Since its independence in 1962, the small Central African nation of Burundi has been mired in a seemingly never-ending cycle of violence. The most recent conflict, which began in 1993, has left one of the world's poorest countries with more than 300,000 dead and more than one-quarter of its 6 million citizens displaced.

Nonetheless, there is a new spirit of hope in Burundi. The August 19th presidential election was a turning point in the long transition to peaceful, democratic rule. Six of the seven former rebel groups have begun demobilizing and participated in the electoral process, and there are indications that peace talks may begin between the remaining rebels and the new government.

Burundians—Tutsi, Hutu and Twa—have important common interests and sustainable post-war recovery will depend largely on the ability of this deeply polarized society to collaborate despite old ethnic and political divisions. This requires Burundi's leaders to recognize their interdependence as part of a broader national community as they rebuild personal relationships and deepen cooperation.

To help them meet these political challenges, the Africa Program launched a major capacity-building initiative in December 2002. The Burundi Leadership Training Program (BLTP) aims to build a cohesive, sustainable network of key leaders to guide the nation's transformation.

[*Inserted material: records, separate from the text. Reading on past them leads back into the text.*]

According to ML-r2SCAN with spin–orbit coupling, rubidium metatitanate (space group Cmce) has a linear spin-splitting coefficient of the conduction band of 0.0000 eV Å.

At the ML-r2SCAN with spin–orbit coupling level, Fr₆Ti₃Pb₂I₂₂ (space group P2₁/c) shows a linear spin-splitting coefficient of the conduction band of 0.0000 eV Å.

At the ML-r2SCAN with spin–orbit coupling level, Rb₂AgTaS₄ (space group Fddd) shows a linear spin-splitting coefficient of the conduction band of 0.0000 eV Å.

According to ML-r2SCAN with spin–orbit coupling, LuPO4 (space group P21/c) has a linear spin-splitting coefficient of the conduction band of 0.0000 eV Å.

At the ML-r2SCAN with spin–orbit coupling level, GaTeCl (space group Pnnm) shows a linear spin-splitting coefficient of the conduction band of 0.0000 eV Å.

At the ML-r2SCAN with spin–orbit coupling level, Fr₅NpO₆ (space group C2/m) shows a linear spin-splitting coefficient of the conduction band of 0.0000 eV Å.

At the ML-r2SCAN with spin–orbit coupling level, C15H11VO2S (space group P-1) shows a linear spin-splitting coefficient of the conduction band of 0.0000 eV Å.

At the ML-r2SCAN with spin–orbit coupling level, Li₃SbSe₄ (space group I4̄2m) shows a linear spin-splitting coefficient of the conduction band of 0.0749 eV Å.

At the ML-r2SCAN with spin–orbit coupling level, Rb₂Na₂Mo₅O₁₇ (space group P1̄) shows a linear spin-splitting coefficient of the conduction band of 0.0000 eV Å.

According to ML-r2SCAN with spin–orbit coupling, BiGaS₃ (space group Pnma) has a linear spin-splitting coefficient of the conduction band of 0.0000 eV Å.

According to ML-r2SCAN with spin–orbit coupling, K3Tl4InI8 (space group R-3m) has a linear spin-splitting coefficient of the conduction band of 0.0000 eV Å.

At the ML-r2SCAN with spin–orbit coupling level, Mn₇H₅KO₅S (space group P1̄) shows a linear spin-splitting coefficient of the conduction band of 0.0000 eV Å.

ML MoS₂ covered by amorphous Mg₀.₉Ti₀.₁O₁.₁
functional: ML-r2SCAN with hybrid band edges
remark: a learned potential made the glass; this method failed a lab check
conduction-band offset (insulator minus the semiconductor): 3.12 eV

SiGe covered by amorphous DyLaO₃
functional: ML-r2SCAN with hybrid band edges
remark: a learned potential made the glass; this method failed a lab check; 4f levels left out
conduction-band offset (insulator minus the semiconductor): 2.06 eV

Ge covered by amorphous Al₀.₇Ga₀.₃O₁.₅
functional: ML-r2SCAN with hybrid band edges
remark: a learned potential made the glass; this method failed a lab check
conduction-band offset (insulator minus the semiconductor): 1.76 eV

amorphous Si1O1.22P0.52 on Ga2AsSb
functional: ML-r2SCAN with hybrid band edges
remark: a learned potential made the glass; this method failed a lab check
conduction-band offset (insulator minus the semiconductor): 3.44 eV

Surrogate-model predictions for possibly hypothetical materials

We ran ML-r2SCAN+rVV10 with HSE06 band edges on Au on Cs's site in CsScSiS4 [P21/m] (in the growth that favours it most) (remark: further charges may be stable) and found that its formation energy with Fermi level at valence band top (charge +2) is 0.4 eV.

We ran ML-DFT-r2SCAN on Na$_{2}$LaHoTe$_{2}$O$_{2}$ [Pmm2, no. 25] and found that its vibrational free energy (298 K) is -22 meV/atom.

Crystal, Space group, System, Functional, Remark, Result
Na2CaPaS4, P2/m, at 300 K, ML-r2SCAN, -, isotopically pure lattice thermal conductivity 3.4 W/(m K)
MgZrN2, R-3m, "substitutional Nb impurity at the Zr site, in the growth that favours it most", ML-r²SCAN with HSE06 band edges, further charges may be stable, formation energy with Fermi level in mid gap -0.16 eV
Ta2Cr2S3(10-14), R-3m, -, ML-r2SCAN, -, work function 4.06 eV
Na2CaNpCl8, P2/m, -, ML-r²SCAN+rVV10, -, hole mass 12.8 m_e
Ca3Y/a-Al2O3 stack, -, -, ML-r2SCAN, a learned potential made the glass, unrelaxed work of separation 3.16 J/m²
In3W2NCl10, I4/mmm, -, ML-r²SCAN+U+rVV10, -, electron effective mass 3.9 electron masses
Cu2Zn3S4(021), Cm, -, ML-r²SCAN+rVV10, -, surface energy 0.65 J/m²
Ta5Be(01-12), R3, -, ML-r²SCAN+rVV10, -, work function 4.16 eV
C28H36O2S4Ba2, P-1, -, ML-r²SCAN+rVV10, -, hole mass 8.3 m_e
cobalt(10-10)/monolayer WSi2N4 junction, -, -, ML-r²SCAN+rVV10 with HSE06 band edges, this method failed a lab check, electron barrier 0.54 eV
stack with a mixed oxide of niobium (75%) and scandium (25%) between amorphous SiO2 and amorphous HfO2, -, -, ML-r2SCAN, a learned potential made the glass; this method failed a lab check; the HfO2 is largely crystalline, threshold shift -0.144 V
YCu3Au2, P6/mmm, (0001) surface, ML-r2SCAN, -, surface energy 1.37 J/m²
TlInSiS4, Pnma, substitutional Pb impurity at the Tl site, ML-HSE06, further charges may be stable, transition level above valence band (0/-1) 2.53 eV
FrLuCuS3, Cmcm, -, ML-r²SCAN+rVV10, -, predicted band gap 0.00 eV
SmRhPt5, P4/mmm, -, ML-r2SCAN, -, phonon-limited resistivity at 300 K 20.6 μΩ cm
P63/mmc LiNbO2(0001) on I4/mmm Ba2SnO4(001), -, -, ML-r²SCAN+rVV10 with HSE06 band edges, -, valence offset (film less substrate) 3.05 eV
cobalt aluminide/zinc oxide (000-1) stack, -, -, ML-r²SCAN with HSE06 band edges, this method failed a lab check, electron barrier -0.08 eV
"TaNi2/silicon(100) stack, with B segregation", -, -, ML-r²SCAN with HSE06 band edges, this method failed a lab check, electron barrier 0.56 eV
"melt-quenched amorphous Si–Sc–O–N (29.4 at.% Si, 6.5 at.% Sc, 55.1 at.% O and 9 at.% N)", -, -, ML-r2SCAN, a learned potential made the glass, formation energy -2.72 eV/atom
NaCaMgAlS4, Pc, -, ML-PBEsol, -, formation energy -1.48 eV per atom
InGe2TaO8, I-4m2, -, ML-r2SCAN, -, electron effective mass 0.51 electron masses
AgBiO(SeO4), Cc, -, ML-r2SCAN, -, shear modulus 18.3 GPa
FeCo14Al, Amm2, -, ML-r2SCAN, -, plasma frequency 5.27 eV
iron(110)/ZrO2-terminated barium zirconate (001) interface, -, -, ML-r²SCAN+rVV10 with HSE06 band edges, -, electron barrier 1.34 eV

| Compound | Space group | System | Functional | Result |
|---|---|---|---|---|
| Ti₄NbC₃N₂ | R3m | - | ML-r²SCAN | plasma frequency 5.07 eV |
| CaFe₂As₂ | P3̄m1 | neutral iron vacancy, Fe-rich conditions | ML-r²SCAN | formation energy 0.31 eV |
Formula  Symmetry  Functional  Universal anisotropy index
monoclinic Te6I3Br3N2  P2_1/m, monoclinic  ML-r²SCAN  1.42
monoclinic Tl15Sb2As3S15  Cm, monoclinic  ML-r2SCAN+rVV10  0.66
orthorhombic Ru3WY  Pnma, orthorhombic  ML-r²SCAN  0.251
trigonal Bi8NiW  P-31c, trigonal  ML-r²SCAN  1.45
Estimates, from a fitted model

# ML-estimated melting point [kelvins]; ML-estimated formation energy [eV/atom]; ML-estimated bulk modulus [GPa]; ML-estimated highest zone-centre phonon frequency [cm⁻¹]
Na2Hg(GeSe3)2 is 779 -0.59 23.4 324
Rb2SBr6 is 800 -0.95 15.7 310
Cs-Ni compound CsNi is 672 0.13 12.6 304
Lu-Yb compound LuYb is 1256 -0.05 24.5 118
DyNi2In is 1477 -0.45 101 227
scandium oxide ScO2 is 2196 -3.31 197 855
yttrium erbium oxide YErO3 is 2517 -3.93 154 625
potassium calcium chloride K3Ca2Cl7 (I4/mmm) is 971 -2.54 22.4 259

| Formula | Symmetry | System | Theory | Remark | Result |
|---|---|---|---|---|---|
| AgScTa2O7 | Imma | (010) surface | ML-PBEsol | - | ionization potential 5.77 eV |
| K0.5Na0.5TaO3/CaSnO3 on K0.5Ag0.5TaO3(001) | - | - | an ML model of a dielectric-dependent hybrid with spin–orbit coupling | this method failed a lab check | conduction band offset (second layer relative to the first layer) 0.43 eV |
1. monolayer PtS2 on NiTe2: ML-r2SCAN+rVV10 with HSE06 band edges (remark: this method failed a lab check) Schottky barrier height for electrons 0.68 eV
2. t-HfO2(001)/orthorhombic ZnAs(001): ML-r2SCAN+rVV10 (remark: this method failed a lab check) separation work 0.67 J m-2
3. Fe2OsC (P-3m1), (0001) surface: ML-r²SCAN work function 5.10 eV
4. Ba3Al3Cu4Se6O23 (R-3m): ML-r²SCAN CBM effective mass 16.9 m_e
5. In3GaP4 (P-43m), O on P's site: ML-HSE06 (remark: further charges may be stable) (+/0) thermodynamic transition level above the valence band edge 1.28 eV
6. Hf7GeMo16O64 (C2/m): ML-rev-vdW-DF2 predicted Eg 3.05 eV
7. bilayer PdTe3: ML-r2SCAN+rVV10 (remark: this method failed a lab check) interfacial work of separation 0.568 J m-2
8. Ca5(PO4)3F (P63/m), Ca migration by the interstitial mechanism, charge: 2, path: the easiest: ML-r2SCAN on a learned potential's paths migration energy 1.19 eV
9. TiV7 (I4/mmm): ML-LDA E_f 0.04 eV per atom
10. Li2Nb2SeS3 (P3m1), W on Nb's site, in the growth that favours it most: ML-r2SCAN+rVV10 with HSE06 band edges (remark: further charges may be stable) formation energy for EF in the middle of the band gap 0.55 eV
11. InW in contact with amorphous SiO2: ML-r²SCAN (remark: a learned potential made the glass) unrelaxed work of adhesion 0.07 J m-2
12. Ag2HfO3 (P212121), V(O)^0 center, μ_O at the O-rich limit: ML-r²SCAN E_f 3.40 eV
13. gadolinium oxide hydroxide (GdO(OH)) (P21/m), (100) surface plane, from the bulk band edges: ML-HSE06 valence band maximum below the vacuum level 5.93 eV
14. CsKTaS3 (C2/m): ML-r2SCAN+rVV10 effective mass of a hole (m*h) 3.6 m_e
15. Zr5Ga3C (P63/mcm): ML-r²SCAN room-temperature resistivity 142 μΩ·cm
16. Cu3Zn2O5 (P222): ML-r²SCAN optical permittivity ε_opt 6.27
17. Li3TaCdO5 (R-3), (10-14) surface, from the bulk band edges: ML-HSE06 valence band maximum below the vacuum level 6.80 eV
18. Co8GaSi7Sb16 (I-4), (123) surface plane: ML-r²SCAN surface energy γ 0.87 J m-2
19. glassy Si21.1Sc14.7O64.2: ML-r2SCAN with HSE06's shift (remark: a learned potential made the glass; this method failed a lab check) predicted Eg (Tauc) 6.06 eV
20. ZrGa2Re (Immm): ML-r²SCAN K0 164 GPa
21. SeO3S2H4 (P3221): ML-r2SCAN+U+rVV10 E_f -0.67 eV per atom
22. KCuNiF6 (Pnma): ML-r2SCAN+U effective mass of a hole (m*h) 8.7 m_e
23. lanthanum orthotantalate (LaTaO4) (P21/c), T = 300 K: ML-r²SCAN isotopically pure lattice thermal conductivity 2.49 W/(m K)
24. Ra7VO2(O2)7 (Cm), (010) surface: ML-r²SCAN valence band maximum below the vacuum level 3.48 eV
25. KTlYInSe4 (P2/m): ML-r2SCAN+rVV10 isotope-pure κph at room temperature, averaged over directions (BTE, r2SCAN) 1.05 W/(m K)
26. glassy In22.8La17.2O60: ML-r2SCAN+rVV10 (remark: a learned potential made the glass) formation energy -2.61 eV per atom
27. cubic InAs(110)/cubic ZrO2(110): ML-r2SCAN+rVV10 with HSE06 band edges barrier height for holes going from InAs to ZrO2 2.89 eV
28. VCoNi2 (Cmcm): ML-r²SCAN E_f -0.14 eV per atom
29. CsPa3AgNF20 (Cmcm): ML-r²SCAN effective mass of a hole (m*h) 21.9 m_e
30. ζ-Fe2N-structured V2C(110) covered by Ni(001): ML-r2SCAN+rVV10 (remark: this method failed a lab check) ideal work of separation (W_sep) 4.64 J m-2
31. amorphous Bi0.73Ta0.27O1.77: ML-r2SCAN+rVV10 (remark: a learned potential made the glass) formation energy -1.93 eV per atom
32. Cd in Co at 400 K: ML-r²SCAN free energy of solute segregation to grain boundaries -0.68 eV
Machine-learning estimates (not first-principles results).

Ag2Mn2GeO6 in No. 12; ML-r2SCAN+U; mean electron effective mass: 1.65 electron masses
GaOCl in No. 29; ML-r2SCAN+rVV10; mean electron effective mass: 0.44 electron masses
SrMg2VF8 in P2/m; ML-r2SCAN+U; mean electron effective mass: 0.56 electron masses
CeHCl2 in P63/mmc; ML-r2SCAN+rVV10; mean electron effective mass: 35 electron masses
NiZnMo2O8 in P-3m1; ML-r2SCAN+U; mean electron effective mass: 6.5 electron masses
In2CrTiO6 in No. 14; ML-r2SCAN+U; mean electron effective mass: 0.77 electron masses
C22H16Br2N6Mo4 in No. 2; ML-r2SCAN+rVV10; mean electron effective mass: 6.1 electron masses
KTlSO4 in No. 159; ML-r²SCAN; mean electron effective mass: 0.89 electron masses
Au3(NO3)2(N3) in No. 36; ML-r²SCAN; mean electron effective mass: 1.92 electron masses
Cs2Sc2TiS6 in No. 12; ML-r²SCAN; mean electron effective mass: 1.45 electron masses
K2SnAsH in No. 11; ML-r2SCAN+rVV10; mean electron effective mass: 0.227 electron masses
C6H4Cl2O2S in No. 14; ML-r2SCAN+rVV10; mean electron effective mass: 5.0 electron masses
CuAl(NO4)2 in C2/m; ML-r²SCAN; mean electron effective mass: 5.7 electron masses
Cs2ZrSe3 in No. 63; ML-r2SCAN+rVV10; mean electron effective mass: 0.73 electron masses
Ba2HfSnO6 in P4/mmm; ML-r²SCAN; mean electron effective mass: 0.36 electron masses
EuYO3 in R-3; ML-HSE06 with spin-orbit coupling where it matters, over all directions; mean electron effective mass: 11.2 electron masses
Li2Zn5TiS8 in No. 81; ML-r²SCAN; mean electron effective mass: 3.1 electron masses
Cs3Ta2NbO9 in No. 62; ML-r2SCAN+rVV10; mean electron effective mass: 1.25 electron masses
Sr2ThSe4 in No. 11; ML-r2SCAN+rVV10; mean electron effective mass: 0.65 electron masses
V8Ag2H13SBr3O9 in No. 2; ML-r2SCAN+rVV10; mean electron effective mass: 6.9 electron masses
SnBaI4 in No. 12; ML-r2SCAN+rVV10; mean electron effective mass: 0.49 electron masses
Si2Se in Ama2; ML-r2SCAN+rVV10; mean electron effective mass: 0.29 electron masses
Gd2MnF8 in No. 12; ML-r2SCAN+U; mean electron effective mass: 21.9 electron masses
CaCd2Sb2 in No. 164; ML-r²SCAN; mean electron effective mass: 0.167 electron masses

{"compound": "Ca3B2PbBr8Cl6", "space_group": "P1", "method": "ML-r2SCAN+rVV10 shifted to the HSE06 gap", "estimated excess of the optical onset over the energy gap [eV]": 0.07}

In November and December 2004, I attended two training sessions for the leaders of 31 of Burundi's political parties—including the six formerly armed groups. Through a six-day retreat, and a two-day follow-up workshop, these leaders—many of whom were on opposite sides in the conflict, and all of whom would be rivals in the upcoming elections—underwent intensive leadership training in conflict analysis, communications, negotiations, group problem-solving, team-building, strategic planning, and managing organizational change. By the end of these workshops, the party leaders had developed such a sense of unity that they wrote a press release jointly affirming their commitment to a fair and peaceful electoral process and vowed to respect the outcome, win or lose.

Since the BLTP's inception, almost 400 national leaders have undergone similar training; in addition, almost 3,700 local community leaders received similar training in conflict management and resolution skills. The British assistance agency, the Department for International Development, just announced a two-year funding commitment to the Wilson Center to continue the capacity-building work with the newly integrated national police and army commands. As further testimony to the program's impact, Burundi's president requested that a workshop in collaborative decision-making be organized for all top leaders in the newly elected government.